Another way of looking at Escape velocity is that it is the speed that an object dropped from an infinite distance would be traveling when it hits the surface of the Earth. (neglecting resistance)

[iglak]

ah, okay. so spaceships lose those big fuel tanks once they are empty, and at that point they've passed that speed by a bit.

 

so then, you don't need to actually be going that fast, just at that point you can start cooasting, and you will keep going farther away from earth. i get it.

 

so, is that speed the escape velocity from ground level, or somewhere high above it (where the spaceships generally run out of fuel)?

[Janus]

iglak said in post #6 :

ah, okay. so spaceships lose those big fuel tanks once they are empty, and at that point they've passed that speed by a bit.

 

so then, you don't need to actually be going that fast, just at that point you can start cooasting, and you will keep going farther away from earth. i get it.

 

so, is that speed the escape velocity from ground level, or somewhere high above it (where the spaceships generally run out of fuel)?

 

Escape velocity is usually figured as from the point of departure, in this case, the surface of the Earth, even if the rocket never quite reaches that velocity.

 

For instance, assuming a rocket fires its engines until it reaches an altitude of 300 km (About Leo) . At the Surface of the Earth, Escape velocity is 11.205km/s. At 300km its is 10.950km/s. So the rocket would only have to attain 10.950km/s to escape. But the total amount of energy the rocket had to expend to do this is the same as it would have been to give the rocket a velocity of 11.205km/s at ground level.

 

It is actually more advantagous to reach escape velocity as soon and as low as possible.
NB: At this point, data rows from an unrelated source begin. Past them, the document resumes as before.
Calculated properties

| compound | space group | system | method | mean outward shift of the defect site's first shell of neighbours [Å] | largest shift of a host atom [Å] |
|---|---|---|---|---|---|
| ferroelectric orthorhombic ZrO2 | - | neutral oxygen-site vacancy (V_O) (4-fold site), calculated in a cell of 24 atoms | DFT (r2SCAN) | 0.000 | 0.079 |
| Pt3Se4S2 | R3 | neutral sulfur-site vacancy (V_S) (site 2 of 2), calculated in a cell of 36 atoms | PBE+D3(BJ) | 0.002 | 0.082 |
| GeSi5N8 | Pm | neutral Si vacancy (site 1 of 5), 28-atom cell | DFT (PBEsol) | 0.103 | 0.149 |
| LiCoAs | P4/nmm | neutral Li vacancy, 24-atom cell | DFT (r2SCAN) | 0.002 | 0.095 |
| MgHgZnTe3 | P3m1 | neutral mercury-site vacancy (V_Hg), calculated in a cell of 24 atoms | DFT (PBEsol) | -0.301 | 0.331 |
| Ta3NbSi4C8 | I-4m2 | neutral silicon antisite on the tantalum site (Si_Ta) (site 2 of 2), calculated in a cell of 32 atoms | DFT (PBEsol) | -0.139 | 0.140 |
| 2H-WSe2 | - | neutral tungsten-site vacancy (V_W), biaxially strained by +2.4% in the (0001) plane, cell of 24 atoms | PBE+D3(BJ) | -0.015 | 0.048 |
| MgMnTe2 | P3m1 | neutral Te vacancy (site 6 of 6), 36-atom cell | DFT (PBEsol) | -0.529 | 0.776 |
| Hf3ZrO8 | P-4m2 | neutral Zr vacancy, 48-atom cell | DFT (PBE) | 0.107 | 0.173 |
| Ti4BNS2 | P-3m1 | neutral Ti vacancy (6-fold site), 32-atom cell | DFT (PBEsol) | -0.031 | 0.062 |
| TiS2 | P-3m1 | neutral Ti vacancy, 27-atom cell | PBE+D3(BJ) | 0.037 | 0.055 |
| FeSi-type RuSi | - | neutral silicon antisite on the ruthenium site (Si_Ru), calculated in a cell of 32 atoms | DFT (PBEsol) | -0.002 | 0.191 |
| MnZnS2 | Cm | neutral Zn-on-Mn antisite, 32-atom cell | DFT (PBE) | -0.022 | 0.040 |
| zinc-blende AlP | F-43m | neutral P vacancy, 32-atom cell | DFT-LDA | -0.174 | 0.174 |
| Mg2GeSiO6 | R3 | neutral Ge vacancy, 40-atom cell | DFT (PBEsol) | 0.192 | 0.326 |
| InGaAlP3 | Cm | neutral Al vacancy, 36-atom cell | DFT (PBE) | -0.091 | 0.223 |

When you burn most of your fuel close to the ground, you use less fuel to get the same effect because you are using less fuel to lift fuel. (If you burn your engines until you get to 300km, you have to lift at least some of the fuel to 300km, and that takes extra fuel as opposed to burning all your fuel before you reach 10km, where you only have to lift fuel a maximum of 10km.)

[Radical Edward]

escape velocity is a bit of a useless term really. really what you should try to think of is escape energy; the kinetic energy of the escaping object has to be greater than the potential energy of the object it is escaping at infinity.